Help me understand this optical illusion

If you carefully line up common points of reference the shorter girl does seem to have gained an inch or two at some points.

In Photo 1, Short Girl’s nose is level with the bottom of Tall Girl’s chin. In Photo 2, her nose is level with Tall Girl’s mouth, about a two inch gain. Their shoulders are also a few inches closer to each other in Photo 2.

However, at other points they appear even. The relative position of their knees doesn’t change at all, for instance. The bottom of Tall Girl’s jacket is about even with the bottom of Short Girl’s white shirt in both photos. That suggests to me that the illusion in the photograph is completely different from the illusion experienced in real life. In the photo, there is very obviously no change in real height; the short girl’s coming up a bit taller solely because they are holding their heads differently, because Tall Girl is shrugging in Photo 1 (making her shoulders look higher) and because (this is very easy to see) Tall Girl is standing closer to the camera than Short Girl in Photo 1, whereas in Photo 2 they’re even. That’s it. The effect of the sloping rail doesn’t have much of an effect on your eyes in the 2-D photo.

In PERSON, the illusion would be different (and probably much more striking) and would be created by the deceptive surrounding visual cues fooling your brain’s sense of depth and level. I assure you in person you’d be fooled; these places are phenomenally persistent illusions.

I’m not sure what the question is. It’s an optical illusion, the girls are the same height in both pictures. Whenever I see this type of illusion, I test it by blanking out the background. In this case, I covered everything in the picture except their faces. The darker girl is taller in both pictures by about 3 inches, the top of the lighter girl’s head is at the eye level of the other girl.

It works for this picture too. If you make a hole in your partially closed fist and then look through it, the beans stop moving.

Adding another video to the mix: the Ames Room scene from Temple Grandin. The trick is excluding outside visual cues that enable you to see how the space is constructed.

I was confused, myself. The board looks slanted, but they seem to be the same size. I thought the trick was that the board appeared slanted although it really wasn’t, and that the girls seeming to be the same height was the proof that it wasn’t.

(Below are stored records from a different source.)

First-principles data

| Compound | Space group | System | expt. | Theory | Remark | Result |
|---|---|---|---|---|---|---|
| NbZr3HfN5 | I4mm, No. 107 | selenium at the nitrogen position (next to 4 Hf, 1 Nb and 1 Zr), 1 in every 25 substituted | - | rev-vdW-DF2 | doubtful: it includes the strain energy of another functional's geometry | ΔE_sub 4.9 eV |
| GaIn2Sr4 | R-3m, No. 166 | (10-11) slab, d_slab = 14.3 Å | - | WC | - | work function Φ 2.8 eV |
| fcc Co | - | - | volume 11.13 Å³/atom (291 K, diffraction) | MEAM (force field) | - | V/N 11 Å3/atom |
| Rh3Sc | Pm-3m, No. 221 | (111) slab, d_slab = 4.5 Å | - | optB88-vdW | - | density of states within about 0.2 eV of the Fermi energy 1.660 states/eV per atom |
| FeUAs2 | P4/nmm, No. 129 | (100) slab, d_slab = 3.9 Å | - | DFT-PBEsol | doubtful | surface energy σ 1.3 J/m2 |
| two-layer pseudowollastonite (CaSiO3) | - | - | - | hybrid DFT (HSE06) | - | computed maximum bandgap in the neighbourhood of the Fermi energy 6.522 eV; computed gap between the highest occupied and lowest unoccupied levels 6.522 eV |
| SnPb4S5 | I4/m, No. 87 | (100) slab, d_slab = 4.6 Å | - | hybrid DFT (HSE06) | - | ionization energy 4.7 eV |
| Al4AuPdBa2 | Amm2, No. 38 | neutral gold vacancy, calculated in a cell of 32 atoms | - | DFT-PBEsol | - | density of states within about 0.4 eV of the Fermi energy 0.536 states/eV per atom |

Well, of course, they are the same size, and if you are going to carefully scrutinize the relative differences between the heights of the two girls’ heads in the photos, measuring with your eyes, as it were, you are going to find that the difference is much the same in each picture, because it is the same. However, for most people at least, if they casually glance at the two pictures, in the left-hand one the darker girl appears to be distinctly taller than the fairer one, whereas, in the right hand picture, the darker girl looks only a little taller.

That is what an illusion is. Something appears to be different from how it really is, but that does not mean that you cannot discover how it really is if you examine it carefully enough. In some cases that may involve something like taking a measuring stick to it, but not in all cases. For some illusions, just looking more carefully can reveal the reality.

Probably, when people are shown the effect “live” there is enough hurry and distraction that they are almost certain to only be able to take in a quick, impressionistic glance or two, under which conditions the fact that their relative heights do not really change would be much harder to spot. You will not be given the chance to carefully scrutinize.

You (and Chronos) may, by now, have trained yourselves into a way of looking at the photos such that you will not be able to see the illusion (in those particular photos) at all. Some (by no means all) illusions disappear or become much weaker when you know the truth. This may well be one. (I do not not mean when you know how the illusion works. That is not necessary. I mean when you know it is an illusion, and you know what the facts that you were being deceived about arein reality.)

Having been to the Mystery Spot I can attest that this is true. Interestingly the ground around these boards (outside of say a three foot radius) was on an incline. Our group of about 25 was standing in a semi-circle around the people on the boards. So different people at different heights viewing from different angles all elicited the same ooh-aaah response. Of all of the illusions at the Mystery Spot this one was the most perplexing.

Missed the edit window.

Here is a photo shot from the other direction that will give you and idea of what I mean. There is no special vantage point that makes this illusion work.

Can’t see the photo, but if the ground (other than right where they are standing) AND the fence line all suggest a slope, the illusion isn’t exactly difficult to explain. It just goes to show that the brain’s perception of height is not absolute, but strongly influenced by where “level” seems to be. (Or doesn’t.)